Thursday, May 1, 2008

May Day

May 1st, often called May Day, just might have more holidays than any other day of the year. It's a celebration of Spring. It's a day of political protests. It's a neopagan festival, a saint's feast day, and a day for organized labor. In many countries, it is a national holiday.

Beltane

Beltane was a Celtic calendar feast ushering in the start of summer. (It also went by a variety of other spellings and names in assorted dialects of Gaelic.)

Bonfires, often created by rubbing sticks together, were common features of Beltane celebrations. Related rituals included driving cattle between two fires, dancing around the fires, and burning witches in effigy. Another tradition was Beltane cakes, which would be broken into several pieces, one of which was blackened. They would be drawn by celebrants at random; the person getting the unlucky blackened piece would face a mock execution.

In recent years, Beltaine has been adopted or revived by neopagan groups as a major seasonal festival.

Walpurgisnacht

St. Walburga (or Walpurgis), the abbess of the monastery of Heidenheim, helped St. Boniface bring Christianity to 8th Century Germany. She died on Feb. 25, 779. As her remains have been moved on multiple occasions, several days have been designated in her honor, one of which is the first of May.

This date coincided with a pre-existing pagan festival, which, in Germany, included rites to protect one against witchcraft. This led to a hybrid legend developing, in which witches were said to meet with the Devil on the eve of May 1, on the Brocken peak. The night of April 30th became known as "Walpurgisnacht," and the annual meeting was dramatized by Goethe in Faust.

Fertility Festivals

Some cultures, such as those found in India and Egypt, had spring fertility festivals. The Roman festival celebrating Flora, goddess of fertility, flowers, and spring, was celebrated from April 28 through May 3.

Bringing in the May

In medieval England, people would celebrate the start of spring by going out to the country or woods—"going a-maying"—and gathering greenery and flowers, or "bringing in the may." This was described in "The Court of Love" (often attributed to Chaucer, but not actually written by him) in 1561:

And furth goth all the Court, both most and lest,
To feche the floures fressh, and braunche and blome;
And namly, hawthorn brought both page and grome.
With fressh garlandes, partie blewe and whyte,
And thaim rejoysen in their greet delyt.

(For modern spellings, hold your mouse pointer over unfamiliar words.)

Another English tradition is the maypole. Some towns had permanent maypoles that would stay up all year; others put up a new one each May. In any event, the pole would be hung with greenery and ribbons, brightly painted, and otherwise decorated, and served as a central point for the festivities.

May Day was also a time for morris dancing and other dances, often around the maypole. In the 19th century, people began to braid the maypole with ribbons by weaving in and out in the course of a dance. Other later traditions include making garlands for children and the crowning of the May Queen.

International Workers' Day

May Day can refer to various labour celebrations conducted on May 1 that commemorate the fight for the eight hour day.

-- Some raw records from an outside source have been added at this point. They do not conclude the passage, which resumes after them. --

Relaxed structures: TaPt2Ni

In TaPt2Ni, one Ta atom in 8 was replaced by Ti or Nb. All runs used one cell of 32 atoms, in which the atoms and the lattice relaxed.

Ti substituting for Ta in TaPt2Ni (Pmmn), 1 in 8, relaxed in r2SCAN:
{"group": "Imm2", "cell": {"a": 8.852, "b": 10.863, "c": 9.595}, "sites": [["Ni", "4c", 0.2496, 0.5, 0.8341], ["Ni", "4c", 0.2498, 0.5, 0.3341], ["Ni", "4d", 0, 0.2488, 0.1661], ["Ni", "4d", 0, 0.2499, 0.6656], ["Pt", "4d", 0, 0.1245, 0.9126], ["Pt", "4d", 0, 0.1246, 0.413], ["Pt", "4d", 0, 0.3759, 0.9132], ["Pt", "4d", 0, 0.3763, 0.411], ["Pt", "8e", 0.2491, 0.3748, 0.0881], ["Pt", "8e", 0.2497, 0.3745, 0.587], ["Ta", "2a", 0, 0, 0.1734], ["Ta", "2a", 0, 0, 0.6731], ["Ta", "2b", 0, 0.5, 0.6734], ["Ta", "8e", 0.2498, 0.2502, 0.3268], ["Ti", "2b", 0, 0.5, 0.1731]]}

Ti substituting for Ta in TaPt2Ni (Pmmn), 1 in 8, relaxed in PBEsol:
{"group": "Imm2", "cell": {"a": 8.808, "b": 10.815, "c": 9.556}, "sites": [["Ni", "4c", 0.2496, 0.5, 0.3339], ["Ni", "4c", 0.2496, 0.5, 0.8343], ["Ni", "4d", 0, 0.2491, 0.166], ["Ni", "4d", 0, 0.2499, 0.6655], ["Pt", "4d", 0, 0.1244, 0.9131], ["Pt", "4d", 0, 0.1245, 0.4135], ["Pt", "4d", 0, 0.3761, 0.9137], ["Pt", "4d", 0, 0.3764, 0.4114], ["Pt", "8e", 0.249, 0.3747, 0.0877], ["Pt", "8e", 0.2497, 0.3744, 0.5866], ["Ta", "2a", 0, 0, 0.1733], ["Ta", "2a", 0, 0, 0.6729], ["Ta", "2b", 0, 0.5, 0.6732], ["Ta", "8e", 0.2498, 0.2501, 0.327], ["Ti", "2b", 0, 0.5, 0.1728]]}

Ti substituting for Ta in TaPt2Ni (Pmmn), 1 in 8, relaxed in HSE06:
{"group": "Imm2", "cell": {"a": 8.841, "b": 10.819, "c": 9.576}, "sites": [["Ni", "4c", 0.2497, 0.5, 0.8327], ["Ni", "4c", 0.2499, 0.5, 0.3331], ["Ni", "4d", 0, 0.2484, 0.1673], ["Ni", "4d", 0, 0.25, 0.6668], ["Pt", "4d", 0, 0.1244, 0.9131], ["Pt", "4d", 0, 0.1246, 0.4137], ["Pt", "4d", 0, 0.376, 0.914], ["Pt", "4d", 0, 0.3764, 0.4113], ["Pt", "8e", 0.2491, 0.3747, 0.0876], ["Pt", "8e", 0.2496, 0.3744, 0.5863], ["Ta", "2a", 0, 0, 0.1742], ["Ta", "2a", 0, 0, 0.6738], ["Ta", "2b", 0, 0.5, 0.6741], ["Ta", "8e", 0.2498, 0.2501, 0.326], ["Ti", "2b", 0, 0.5, 0.1741]]}

Nb substituting for Ta in TaPt2Ni (Pmmn), 1 in 8, relaxed in r2SCAN:
{"group": "Imm2", "cell": {"a": 8.884, "b": 10.859, "c": 9.607}, "sites": [["Nb", "2b", 0, 0.5, 0.1738], ["Ni", "4c", 0.2499, 0, 0.833], ["Ni", "4c", 0.25, 0.5, 0.8332], ["Ni", "4d", 0, 0.2499, 0.1667], ["Ni", "4d", 0, 0.25, 0.667], ["Pt", "4d", 0, 0.1245, 0.4126], ["Pt", "4d", 0, 0.1245, 0.9127], ["Pt", "4d", 0, 0.3754, 0.9125], ["Pt", "4d", 0, 0.3754, 0.4134], ["Pt", "8e", 0.2496, 0.1255, 0.587], ["Pt", "8e", 0.2499, 0.1254, 0.0874], ["Ta", "2a", 0, 0, 0.1734], ["Ta", "2a", 0, 0, 0.6734], ["Ta", "2b", 0, 0.5, 0.6735], ["Ta", "8e", 0.2499, 0.2502, 0.3265]]}

Nb substituting for Ta in TaPt2Ni (Pmmn), 1 in 8, relaxed in PBEsol:
{"group": "Imm2", "cell": {"a": 8.839, "b": 10.813, "c": 9.566}, "sites": [["Nb", "2b", 0, 0.5, 0.1735], ["Ni", "4c", 0.2499, 0.5, 0.8334], ["Ni", "4c", 0.25, 0.5, 0.3331], ["Ni", "4d", 0, 0.25, 0.6667], ["Ni", "4d", 0, 0.25, 0.1665], ["Pt", "4d", 0, 0.1244, 0.4131], ["Pt", "4d", 0, 0.1244, 0.9131], ["Pt", "4d", 0, 0.3755, 0.9131], ["Pt", "4d", 0, 0.3756, 0.4137], ["Pt", "8e", 0.2497, 0.1256, 0.5866], ["Pt", "8e", 0.2499, 0.1255, 0.087], ["Ta", "2a", 0, 0, 0.1732], ["Ta", "2a", 0, 0, 0.6731], ["Ta", "2b", 0, 0.5, 0.6733], ["Ta", "8e", 0.2499, 0.2502, 0.3268]]}

Nb substituting for Ta in TaPt2Ni (Pmmn), 1 in 8, relaxed in HSE06:
{"group": "Imm2", "cell": {"a": 8.876, "b": 10.81, "c": 9.586}, "sites": [["Nb", "2b", 0, 0.5, 0.1746], ["Ni", "4c", 0.2499, 0.5, 0.3316], ["Ni", "4c", 0.25, 0.5, 0.8319], ["Ni", "4d", 0, 0.25, 0.6682], ["Ni", "4d", 0, 0.25, 0.1679], ["Pt", "4d", 0, 0.1245, 0.4133], ["Pt", "4d", 0, 0.1246, 0.9132], ["Pt", "4d", 0, 0.3754, 0.9132], ["Pt", "4d", 0, 0.3755, 0.4137], ["Pt", "8e", 0.2499, 0.1255, 0.5866], ["Pt", "8e", 0.2499, 0.1254, 0.0868], ["Ta", "2a", 0, 0, 0.1741], ["Ta", "2a", 0, 0, 0.6741], ["Ta", "2b", 0, 0.5, 0.6743], ["Ta", "8e", 0.2499, 0.2501, 0.3258]]}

May Day in this regard is called International Workers' Day, or Labour Day. The choice of May 1st was a commemoration by the Second International for the people involved in the 1886 Haymarket affair in Chicago, Illinois. As the culmination of three days of labor unrest in the United States, the Haymarket incident was a source of outrage and admiration from people around the globe. In countries other than the United States and Canada, residents sought to make May Day an official holiday and their efforts largely succeeded.

For this reason, in most of the world today, May Day has become an international celebration of the social and economic achievements of the labour movement. Although May Day received its inspiration from the United States, the U.S. Congress designated May 1 as Loyalty Day in 1958 due to the day's appropriation by the Soviet Union. Alternatively Labor Day traditionally occurs sometime in September in the United States. Some view this as an effort to isolate American workers from the worldwide community. People often use May Day as a day for political protest, such as the million people who demonstrated against far-right candidate Jean-Marie Le Pen in France, or as a day for protest against government actions, such as pro-immigrant rallies across the United States.